The concept of stewardship hasn’t reached Washington D.C. Congress may believe they are being stewards of our money when in fact, they aren’t. A steward, defined by Dictionary.com, is “a person who manages another’s property of financial affairs; one who administers anything as the agent of another or others”. Stewardship is an action, something that should be taken seriously for the betterment of the one who has entrusted the finances, not for the betterment of the one who is managing the finances, in this case our government.
In looking at the action of tithing from a historical perspective, Mr. Morris’ book focuses on Hezekiah. Hezekiah was the twelfth king of Judea and was the son of Ahaz. King Ahaz had been condemned by the prophets as being a godless leader. (Might there be a correlation here?)
When Hezekiah took the throne, Judea had declined to the lowest of political and spiritual depravity. To give support for the priests and Levites in Judea, Hezekiah sent out a command for the people of Judea to commit themselves to the practices of the Law of the Lord. (You can read the entire story in 2 Chronicles 31:4-10 NIV).
The result of God’s people turning back to Him and giving as God directed them was a phenomenal. As the people gave to God, He gave back to them and the storehouses (which today could be compared to food banks at churches and within our local communities, clothing distribution centers for those in need as well as job training centers and homeless shelters) were overflowing with supplies. (See 2 Chronicles 31:10 NIV)
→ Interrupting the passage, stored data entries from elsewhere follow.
Calculated properties

compound & space group & system & functional & remark & result & experiment \\
\hline
hexagonal Mo₃NaS₃(0001) surface & No. 176 & t_film = 6.6 Å & DFT (LDA) & doubtful: it includes the strain energy of another functional's geometry & E_surf 1.27 J/m^2 & - \\
orthorhombic GeSc₂Se₂S₂ & No. 44 & - & DFT-PBE & - & density 4.053 g/cm3; ⟨d_NN⟩ 2.576 Å; a-axis lattice constant 5.386 Å; b 5.409 Å; c 10.82 Å; mean interatomic distance between selenium and its 4 nearest neighbouring atoms 2.742 Å & - \\
Mo4S5Se3 & Pm & - & HSE06@PBE & - & calculated band gap E_g 1.11 eV & - \\
hexagonal ZrHfN₂ & No. 187 & - & DFT (LDA) & without LO-TO splitting & highest phonon wavenumber at q = 0 (without LO–TO splitting) 673 1/cm & - \\
MgHgS2 & R3m & - & DFT-PBE & - & C13 35.00 GPa; C33 84.74 GPa; C44 14.98 GPa & - \\
hexagonal GaTi₂ & No. 194 & - & LDA (VWN) & - & density of states N(E) averaged over approximately E_F ± 0.2 eV 1.202 states/eV per atom & - \\
TiMoN2 & P-3m1 & (10-10) surface, 9.8 Å film & DFT-PBEsol & - & ⟨d_NN⟩ 2.076 Å; extent of the slab's atomic coordinates along the surface normal 8.601 Å; minimum interatomic distance 1.970 Å & - \\
orthorhombic FeKCl₃(001) surface & No. 62 & t_film = 14.2 Å & MACE-MPA-0 (machine-learned potential) & - & E_surf 0.22 J/m^2 & - \\
vanadium trichloride & - & 2D slab & DFT-HSE06 & - & electron affinity χ 5.05 eV & - \\
rhombohedral Al₃InO₆ & No. 146 & Ga_Al center (site 1 of 3), on 1 of 12 sublattice sites & DFT-PBE & - & calculated maximum bandgap in the neighbourhood of the Fermi energy 3.371 eV; calculated energy gap between occupied and unoccupied states 3.371 eV & - \\
tetragonal Al₂SbAs & No. 115 & - & DFT-PBEsol & - & Hill-averaged shear modulus G_H 33.21 GPa; Young's modulus E in the Hill approximation 84.48 GPa; enthalpy of mixing ΔH_mix from the F-43m end members AlSb and AlAs 33.42 meV per atom & - \\
wurtzite cadmium(II) selenide(10-10) surface & - & t_film = 3.7 Å & DFT (LDA) & - & E_surf 0.35 J/m^2 & - \\
β-trigermanium tetranitride & - & neutral Nᵢ center, 28-atom supercell & PBE+D3 & - & total magnetization of the cell 1 μ_B; largest atomic spin magnetic moment 0.786 μ_B & - \\
wurtzite germanium carbide & - & - & HSE06@PBE & - & calculated band gap E_g 3.23 eV & - \\
tetragonal ZnAgZrC₂(100) surface & No. 119 & t_film = 8.1 Å & revPBE & - & density of states N(E) averaged over approximately E_F ± 0.2 eV 0.289 states/eV per atom & - \\
orthorhombic SnCs₂Br₃Cl₃ & No. 42 & - & DFT-PBEsol & - & bulk modulus B_0 11 GPa & - \\
triclinic SiGe & No. 1 & neutral V_Si center (site 4 of 6), 24-atom supercell & DFT-HSE06 & - & total magnetization of the cell 0.000 μ_B; largest atomic spin magnetic moment 0.000 μ_B & - \\
alpha-germanium(II) sulfide & - & - & DFT (LDA) & doubtful & direction-averaged hole mass m_h (harmonic mean) 0.497 m_0 & hole mass 2.44 m_e (orthorhombic layered, along c, 77 K, ARPES) \\
monoclinic Ge₂Si₃ & No. 12 & - & PW91 & doubtful: it includes the strain energy of another functional's geometry & ΔH_f 0.02 eV/atom & - \\
rhombohedral NbCu₃SeS₃ & No. 160 & - & DFT-PBE & - & longitudinal wave speed c_L in a polycrystal 4.028 km/s; speed of sound (shear waves, polycrystal) 2.375 km/s; θ_D^el 280.6 K & - \\
monoclinic SnSSe & No. 6 & - & PBE+D3(BJ) & - & V/N 24.0 Å³/atom & - \\
bcc elemental thallium(111) surface & - & t_film = 12.6 Å & DFT-PBEsol & - & calculated band gap E_g 0.00 eV & bulk Tl (hexagonal): band gap 0 eV (metallic, no gap) \\
rhombohedral Pt₄Y₃ & No. 148 & Ag_Pt center (site 1 of 3), on 1 of 16 sublattice sites & DFT-PBEsol & - & density of states N(E) averaged over approximately E_F ± 0.4 eV 0.466 states/eV per atom & - \\
orthorhombic PtSi & Pnma & (001) surface, 5.9 Å film & DFT-PBE & - & density of states N(E) averaged over approximately E_F ± 0.2 eV 0.518 states/eV per atom & - \\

There was no longer a population of needy people in their community.
The government didn’t create this success. King Hezekiah didn’t try to take the credit. It was the people responding to God and in turn God blessing His people. As a blessing from God, the people had enough to take care of their own and lessened the government involvement in everyone’s life.
Sounds good, right? So would God allow this to happen in America?
If we still believe we can be a Christian nation, we need to look at the words of God. God is telling us to test His words. “Bring in the whole tithe into the storehouse, that there may be food in my house. Test me in this and see if I will not throw open the floodgates of heaven and pour out so much blessing that you will not have room for enough of it”. Malachi 3:10
There are churches all over this country whose absolute focus is on helping others. That support needs to come from conservative Americans who follow the path set out by God.
I am truly convicted that if we give to God and our churches, we will be able to take care of many (and maybe eventually all) of the social entitlement programs the government believes they need to be in charge of and put the government out of the social services business. In turn, those areas of the budget can be cut because we take care of each other directly, not through government channels.
The Gateway church where Robert Morris is the Senior Pastor, last year alone gave $10million dollars to outreach programs. With 5 campuses in the Dallas area and 22,000 people attending regularly, they gave $10million dollars.
What could we do as the American citizens I know we are and can be, with over 48,000,000 church going Americans, if we set it in our heart to no longer entrust the government with this portion of “their duties”?
Just imagine if we could tell Washington, “Thanks for your participation; we will take it from here. You’re fired!”